WHAT THE TASK REQUIRES. Check the three statements here against the interview text about a URL shortener below. For each, reply yes or no and quote the exact words of the text that decide it: (a) The time left until 100,000 requests per second arrive is 72 hours. (b) The abuse of the infrastructure involves hiding links to pages that deliver malware. (c) When a domain is banned, its existing links are to be left in place.

If you gave that response at an interview, you'd be praised for knowing what a URL shortener is, then asked to drill into more detail. For example, what data store would you use for your hash table? What technology do you use for your web tier? Are those physically on the same box? OK, that's fine. Twitter just bought you and you have 48 hours until you're receiving 100,000 requests per second. What needs to change about your architecture? OK, good answer, good answer. We recently discovered that people are abusing our infrastructure to cloak links to pages delivering malware. We need to be able to ban a domain and yank all their links retroactively. How can you accommodate that? etc, etc

How would you guys answer this one?

SUPPLIED MATERIAL.
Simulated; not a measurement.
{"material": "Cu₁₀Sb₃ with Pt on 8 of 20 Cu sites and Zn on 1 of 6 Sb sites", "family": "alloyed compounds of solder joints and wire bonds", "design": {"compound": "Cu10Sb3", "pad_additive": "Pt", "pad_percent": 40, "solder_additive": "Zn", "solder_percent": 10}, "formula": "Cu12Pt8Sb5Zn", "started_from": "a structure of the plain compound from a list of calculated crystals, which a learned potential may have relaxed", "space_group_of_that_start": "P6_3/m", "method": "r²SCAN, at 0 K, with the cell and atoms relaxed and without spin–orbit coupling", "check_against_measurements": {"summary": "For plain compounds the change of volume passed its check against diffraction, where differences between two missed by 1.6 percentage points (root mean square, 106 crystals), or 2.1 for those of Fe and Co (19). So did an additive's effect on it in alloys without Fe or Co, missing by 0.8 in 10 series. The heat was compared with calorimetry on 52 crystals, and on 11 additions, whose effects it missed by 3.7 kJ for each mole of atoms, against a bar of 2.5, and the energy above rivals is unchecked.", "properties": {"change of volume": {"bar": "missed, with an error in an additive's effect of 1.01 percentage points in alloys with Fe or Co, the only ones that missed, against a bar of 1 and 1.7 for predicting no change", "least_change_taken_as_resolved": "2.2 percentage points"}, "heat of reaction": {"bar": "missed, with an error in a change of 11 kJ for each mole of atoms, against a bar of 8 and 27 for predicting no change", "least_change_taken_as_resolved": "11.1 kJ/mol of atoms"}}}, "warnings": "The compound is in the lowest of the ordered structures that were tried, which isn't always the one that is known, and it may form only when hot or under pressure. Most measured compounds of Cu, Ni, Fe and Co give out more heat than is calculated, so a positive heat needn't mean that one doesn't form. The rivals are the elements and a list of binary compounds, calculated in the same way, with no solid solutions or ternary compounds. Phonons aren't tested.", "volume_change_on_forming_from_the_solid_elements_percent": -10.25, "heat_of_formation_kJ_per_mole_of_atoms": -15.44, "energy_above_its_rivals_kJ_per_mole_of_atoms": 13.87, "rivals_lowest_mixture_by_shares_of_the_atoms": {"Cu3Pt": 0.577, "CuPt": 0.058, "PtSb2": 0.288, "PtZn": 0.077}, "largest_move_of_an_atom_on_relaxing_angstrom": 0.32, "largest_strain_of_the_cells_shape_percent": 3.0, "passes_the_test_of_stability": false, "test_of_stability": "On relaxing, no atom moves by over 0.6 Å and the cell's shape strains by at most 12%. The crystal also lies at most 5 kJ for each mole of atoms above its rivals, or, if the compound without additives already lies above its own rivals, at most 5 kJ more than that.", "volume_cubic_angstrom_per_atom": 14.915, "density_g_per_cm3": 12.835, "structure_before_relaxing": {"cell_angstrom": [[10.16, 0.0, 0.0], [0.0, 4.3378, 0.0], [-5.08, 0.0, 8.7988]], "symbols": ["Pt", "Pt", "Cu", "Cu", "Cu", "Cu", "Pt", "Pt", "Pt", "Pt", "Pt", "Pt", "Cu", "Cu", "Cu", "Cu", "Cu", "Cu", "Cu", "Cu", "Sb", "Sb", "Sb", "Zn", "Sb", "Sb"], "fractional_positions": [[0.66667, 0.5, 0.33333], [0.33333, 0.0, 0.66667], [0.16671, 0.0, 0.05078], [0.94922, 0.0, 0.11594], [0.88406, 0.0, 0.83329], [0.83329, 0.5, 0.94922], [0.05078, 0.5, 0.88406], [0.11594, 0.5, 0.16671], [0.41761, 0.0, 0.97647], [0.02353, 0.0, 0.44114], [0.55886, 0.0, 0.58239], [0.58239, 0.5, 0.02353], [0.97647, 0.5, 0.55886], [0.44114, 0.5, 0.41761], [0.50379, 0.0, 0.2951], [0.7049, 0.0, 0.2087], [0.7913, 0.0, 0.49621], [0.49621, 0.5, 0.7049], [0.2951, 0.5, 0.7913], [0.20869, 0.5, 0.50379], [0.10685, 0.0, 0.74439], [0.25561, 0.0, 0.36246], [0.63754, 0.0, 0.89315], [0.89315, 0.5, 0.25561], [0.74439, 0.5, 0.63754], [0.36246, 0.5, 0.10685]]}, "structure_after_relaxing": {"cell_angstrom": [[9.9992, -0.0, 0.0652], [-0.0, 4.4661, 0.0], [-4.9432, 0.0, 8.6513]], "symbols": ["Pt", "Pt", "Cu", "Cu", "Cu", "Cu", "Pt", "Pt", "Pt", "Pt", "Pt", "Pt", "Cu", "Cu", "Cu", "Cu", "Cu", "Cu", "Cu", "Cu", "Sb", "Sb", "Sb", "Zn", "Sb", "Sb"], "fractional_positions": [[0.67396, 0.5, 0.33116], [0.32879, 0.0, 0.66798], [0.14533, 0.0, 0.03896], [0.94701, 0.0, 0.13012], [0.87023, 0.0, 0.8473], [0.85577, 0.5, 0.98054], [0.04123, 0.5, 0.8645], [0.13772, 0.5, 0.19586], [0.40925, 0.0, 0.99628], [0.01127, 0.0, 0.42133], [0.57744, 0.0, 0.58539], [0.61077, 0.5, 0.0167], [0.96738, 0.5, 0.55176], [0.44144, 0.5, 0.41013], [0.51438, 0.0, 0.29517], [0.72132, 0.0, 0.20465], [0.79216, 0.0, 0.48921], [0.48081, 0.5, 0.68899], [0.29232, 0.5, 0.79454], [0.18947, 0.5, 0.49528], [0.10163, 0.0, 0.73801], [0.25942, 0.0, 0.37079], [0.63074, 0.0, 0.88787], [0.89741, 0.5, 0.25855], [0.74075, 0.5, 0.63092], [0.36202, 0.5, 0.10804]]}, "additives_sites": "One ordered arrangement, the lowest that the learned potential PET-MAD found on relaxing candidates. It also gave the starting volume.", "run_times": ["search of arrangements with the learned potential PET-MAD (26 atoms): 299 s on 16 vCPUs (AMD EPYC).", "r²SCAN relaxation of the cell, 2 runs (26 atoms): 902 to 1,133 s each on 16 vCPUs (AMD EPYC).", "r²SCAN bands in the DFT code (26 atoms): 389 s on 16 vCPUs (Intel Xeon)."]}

EXPECTED OUTPUT.
(a) No: "you have 48 hours until you're receiving 100,000 requests per second"
(b) Yes: "people are abusing our infrastructure to cloak links to pages delivering malware"
(c) No: "ban a domain and yank all their links retroactively"